Alexander-Conway polynomial of an unlinked knot... I had asked this elsewhere earlier in the week but I decided I am more likely to get an answer here:
Is it true that for all unlinks, the Alexander-Conway polynomial is equivalent to 0?
It seems intuitive and I can't come up with a counter example, but I am not exactly knowledgeable enough in knot theory to come up with a proof.
Thanks in advance!
 A: Using the skein relation in which $\nabla(\text{unknot}) = 1$ and 
$$
\nabla(L_+) - \nabla(L_-) = z \nabla(L_0),
$$
where, as usual, $L_+, L_-, L_0$ denote three links that differ only at a specific crossing, consider $L_0$ to be the splittable link.
You really have to sketch these local diagrams to make sense of the following.

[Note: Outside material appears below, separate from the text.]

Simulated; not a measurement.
{"formula": "Ba2SrZr2O7", "space_group": "I4/mmm", "property": "dielectric response", "method": {"name": "r²SCAN perturbation theory, at 0 K", "program": "dft"}, "notes": ["The indices and the reflectance, at normal incidence, hold well below the gap and above the vibrations, and the polarisability is by Clausius and Mossotti's relation. A single permittivity is a mean over directions, and the single index and the reflectance follow from the mean electronic permittivity. The principal indices are listed lowest first, and the birefringence is their spread.", "Tensors have x along a and y in the plane of a and b, and a Born tensor is that of the atom at its site's listed position, with a row for each direction of the field. An element's sites are numbered in the structure's order.", "The listed frequencies are harmonic, at Γ and transverse, with each degenerate set given once, and a negative one is imaginary. Stability away from Γ wasn't calculated.", "The remaining notes are on the crystal's structure and ground state.", "The gap in r²SCAN is typically 20 to 30% too narrow, by our tests."], "caution": "Some of these results are doubtful; see the notes after them.", "values": {"static_permittivity": null, "electronic_permittivity": 4.18, "ionic_permittivity": null, "refractive_index": 2.04, "principal_refractive_indices": [2.038, 2.038, 2.056], "birefringence": 0.017, "reflectance_below_the_gap": 0.118, "electronic_polarisability_Å3_per_formula_unit": 23.3, "static_permittivity_tensor": null, "electronic_permittivity_tensor": [[4.15, 0, 0], [0, 4.15, 0], [0, 0, 4.23]], "born_charges_e": [{"site": "Ba", "mean": 2.66, "tensor": [[2.52, 0, 0], [0, 2.52, 0], [0, 0, 2.93]]}, {"site": "Sr", "mean": 2.55, "tensor": [[2.55, 0, 0], [0, 2.55, 0], [0, 0, 2.56]]}, {"site": "Zr", "mean": 5.75, "tensor": [[5.85, 0, 0], [0, 5.85, 0], [0, 0, 5.55]]}, {"site": "O1", "mean": -2.82, "tensor": [[-1.84, 0, 0], [0, -1.84, 0], [0, 0, -4.79]]}, {"site": "O2", "mean": -2.66, "tensor": [[-2.12, 0, 0], [0, -2.12, 0], [0, 0, -3.75]]}, {"site": "O3", "mean": -2.81, "tensor": [[-4.66, 0, 0], [0, -1.96, 0], [0, 0, -1.81]]}], "infrared_active_frequencies_cm-1": [-25, 94, 113, 146, 157, 204, 224, 278, 454, 537, 724], "permittivity_that_each_adds": null, "other_optical_frequencies_cm-1": [63, 114, 134, 195, 196, 203, 206, 223, 404, 529, 545], "highest_polar_longitudinal_frequency_cm-1": 763}, "structure": {"cell": {"a": 4.175, "c": 21.731}, "sites": [["Ba", "4e", 0, 0, 0.1855], ["Sr", "2a", 0, 0, 0], ["Zr", "4e", 0, 0, 0.4044], ["O", "2b", 0, 0, 0.5], ["O", "4e", 0, 0, 0.3072], ["O", "8g", 0, 0.5, 0.0933]], "relaxed_in": "r²SCAN", "starting_structure": "a calculated one from the Alexandria database"}, "ground_state": {"method": "r²SCAN", "program": "dft", "energy_above_hull_meV_per_atom": 42, "magnetic_order": "none"}, "notes_on_the_results": {"notes": ["The static permittivity is too unsure to count as a result. A vibration at Γ is imaginary, at 25i cm⁻¹, so in r²SCAN the crystal would distort, unless zero-point motion or heat holds it. The ions' response holds only at a minimum. Moving the atoms along the vibration at 25i cm⁻¹ would lower the space group to Imm2 or Fmm2, or further, depending on how its components are combined. From the electrons and the real vibrations alone, the static permittivity would be 36.0 in the plane of a and b and 29.5 along c, with a mean of 33.8. That leaves out a polar vibration that came out imaginary or at zero, so a real crystal's value may be far higher for a field along that vibration's dipole.", "The lowest optical vibration's kinetic energy is 75% Sr and 21% O, and the highest one's 98% O.", "By site, the lowest vibration's kinetic energy is 75% Sr and 12% O1.", "The structure's symmetry forbids piezoelectricity."], "on_the_method": {"known_error": "In our tests against measurements, in r²SCAN, electronic permittivities under 5, in transition metals' compounds, were typically 10% off (4 crystals)."}}, "run_times": {"this_property": ["r²SCAN DFPT Γ-point phonons, permittivity and Born charges with their ground state (12 atoms, 64 k-points, further k-points of its own for the field's response): 52 s on 16 vCPUs (Intel Xeon)."]}}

The local changes to form $L_+$ and $L_-$ will be made in a disk chosen so that the two strands in $L_0$ come from two unlinked components that run parallel to one another without crossing.  Replacing these parallel strands with positive and negative crossings has the effect of fusing the components together and producing isotopic links $L_+$ and $L_-$.
Therefore, 
$$
z \nabla(L_0) = \nabla(L_+) - \nabla(L_-) = 0.
$$
But these are polynomials, so $\nabla(L_0) = 0$.
A: Yes, it is true that all unlinks have Alexander-Conway polynomial equal to zero.  
This comes from the more general fact that  the Alexander polynomial of a splittable link is always 0. A link is splittable if its components can be seperated by a plane in $\mathbb{R}^3$, which is exactly what you would want it to mean. And the unlink obviously falls into this category. I found this fact on mathworld.